An HR leader mentioned “discretionary effort” in a recent succession planning workshop. I really liked the phrase’s elegance.  We usually speak in terms of “above and beyond” which has a gung-ho, superhuman feel, calling to mind late-night work sessions, pre-dawn emails and extreme intellectual exertion. It’s all about in-your-face sacrifice and obviously connects to a specific goal. 

How hard are you willing to work?

“Discretionary effort” is more coy.  It’s the quiet, calibrated choice someone makes about how much work they’ll do relative to their role and broader corporate initiatives.  It may throw them onto the hero’s stage with the “above and beyonders,” or just create the confident dependability that surrounds a go-to person.  On the other end, a colleague may decide to expend “just enough” effort.  While it may not advance their career, competently doing the job one was hired to do is sometimes fine.

Then there are those who choose to drop the bar lower and still hope to get by. Sometimes this lesser discretionary effort is so subtle that it’s barely noticed or only noticed over time.  It may seem so slight that it’s hard for a busy manager to muster the energy or data for a discussion around expectations.  Then it’s the leader who’s calibrating effort.  Ultimately, this drip, drip of lost productivity becomes a bucketful of missed opportunity and discontent among harder-working colleagues.

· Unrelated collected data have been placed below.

Q: What does PET-OMAD-S (machine-learned potential) give for Cd3SSeTe in P3m1?
A: The mean atomic volume is 28.9 A^3/atom.

Task: estimate the PBEsol result for Zr2TiN3 in P21/m.
Answer: enthalpy of formation -1.92 eV atom⁻¹

Task: estimate the LDA result for Pb2Zr2Ni3O8 in I4/mmm.
Answer: DOS within ~0.4 eV of EF 0.294 states/eV per atom and highest spin moment of any atom 0.002 Bohr magnetons

Task: estimate the PBE result for Co6MnO8 in Fm-3m (remark: not the ground state).
Answer: enthalpy of formation -0.81 eV atom⁻¹

Task: estimate the MACE-MPA-0 (machine-learned potential) result for BaCaMg2O4 in P4/mmm.
Answer: Hill-averaged shear modulus GH 36.62 GPa, Hill-averaged Young's modulus 96.45 GPa, stiffness matrix element C11 197.4 GPa, stiffness matrix element C12 104.1 GPa, stiffness matrix element C13 23.90 GPa and stiffness matrix element C33 134.2 GPa

Q: What does GFN1-xTB (tight binding) give for Ge-IV?
A: The mean atomic volume is 22.6 A^3/atom.
When Ge (Fd-3m) is measured, the volume is 22.64 Å³/atom (298 K, diffraction).

Q: What does PBEsol give for CaPb2Zr3O9 in Amm2?
A: The me* is 0.62 m0.

Q: What does GFN1-xTB (tight binding) give for SnSi5Ge6 in Pm (+5.4% shear strain between [010] and [100])?
A: The energy difference ΔE with respect to the unstrained lattice is 7.976 meV atom⁻¹ and the shear stress is 1.975 GPa.

Q: What does PBE give for Ti in P6/mmm?
A: The unit-cell parameter a is 4.576 angstrom, the unit-cell edge length c is 2.829 angstrom, the crystal density is 4.648 g/cm3, the ⟨dNN⟩ is 2.704 angstrom, the minimum first-shell distance around Ti is 2.642 angstrom and the longest Ti bond length in the first coordination shell is 2.997 angstrom.
In experiments on Ti (P6/mmm), a = 4.62, c = 2.829 Å (300 K, X-ray diffraction). In experiments on Ti (hexagonal, P63/mmc), the density is 4.54 g/cm³.

Q: What does PBE give for HoFeGe in Pnma?
A: The unit-cell parameter a is 6.958 angstrom, the unit cell dimension b is 4.230 angstrom and the unit-cell edge length c is 7.283 angstrom.

Task: estimate the LDA result for CsSc3Au2Te6 in C2/m (-1.5% uniaxial strain along [010]).
Answer: longest Sc bond length in the first coordination shell 2.934 angstrom and mean transverse strain ε_trans 0.337 %

Task: estimate the revPBE result for MgPb2S2Se in Immm (-2.4% biaxial strain in the (001) plane).
Answer: calculated direct gap Eg,dir 1.107 eV

Q: What does PBEsol give for CsPbI3 in Amm2?
A: The enthalpy of formation is -1.19 eV atom⁻¹.
When CsPbI3 (Pnma) is measured, the formation enthalpy is -538.9 kJ/mol (solution calorimetry in DMSO).

Task: estimate the PBEsol result for KLiSnN2 in P-4m2 (+1% biaxial strain in the (100) plane).
Answer: calculated direct gap Eg,dir 0.640 eV

Task: estimate the rVV10 result for Ge2Y2Te5 in P-3m1.
Answer: enthalpy of formation -0.77 eV atom⁻¹

Q: What does PBEsol give for WMoO6 in P4cc?
A: The calculated energy band gap is 0.76 eV.

Task: estimate the PBEsol+D3(BJ) result for Pb2ZnO3 in C2/m (remark: doubtful: it includes the strain energy of another functional's geometry).
Answer: enthalpy of formation -1.08 eV atom⁻¹

Task: estimate the PBE+D3(BJ) result for ZrTe2 in P-3m1 (at 2 GPa) (remark: without LO-TO splitting).
Answer: top zone-centre optical mode 235 1/cm

Task: estimate the PET-OMat-S (machine-learned potential) result for WMoSe4 in P-3m1 (remark: doubtful: it includes the strain energy of another functional's geometry).
Answer: enthalpy of formation -0.60 eV atom⁻¹

Q: What does rev-vdW-DF2 give for BN in Fmm2 (at 4 GPa) (remark: without LO-TO splitting)?
A: The top zone-centre optical mode is 1361 1/cm.
In the lab, BN (hexagonal, P63/mmc) at ambient pressure shows a highest zone-centre phonon of 1370 cm⁻¹ (Lorentz oscillator parameters from literature infrared data).

Q: What does PBEsol give for CoNiB2 in P21/m (-1.6% uniaxial strain along [001])?
A: The longest Ni bond length in the first coordination shell is 2.165 angstrom and the mean transverse strain ε_trans is 0.487 %.

Q: What does rev-vdW-DF2 give for Ru2Br3I3 in Amm2 (+2.4% biaxial strain in the (100) plane)?
A: The DOS within ~0.2 eV of EF is 0.783 states/eV per atom.

Task: estimate the EAM (force field) result for L12 Ni3Pd in Pm-3m.
Answer: minimum optical phonon frequency ω_min at the Γ point (imaginary modes negative) 160.2 1/cm

Q: What does PBEsol+D3(BJ) give for Janus SnSSe in P3m1 (-0.5% biaxial strain in the (0001) plane)?
A: The me* is 0.27 m0.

I like “discretionary effort” for its shades of grey and acknowledgement of choice.  It encompasses the decisions an employee makes regarding the amount of energy they expend, as well as how much attention a leader directs towards managing that employee.  Noticing what an employee is doing or not doing well is one thing; choosing how much follow-up time, energy and emotional oomph it is worth is another.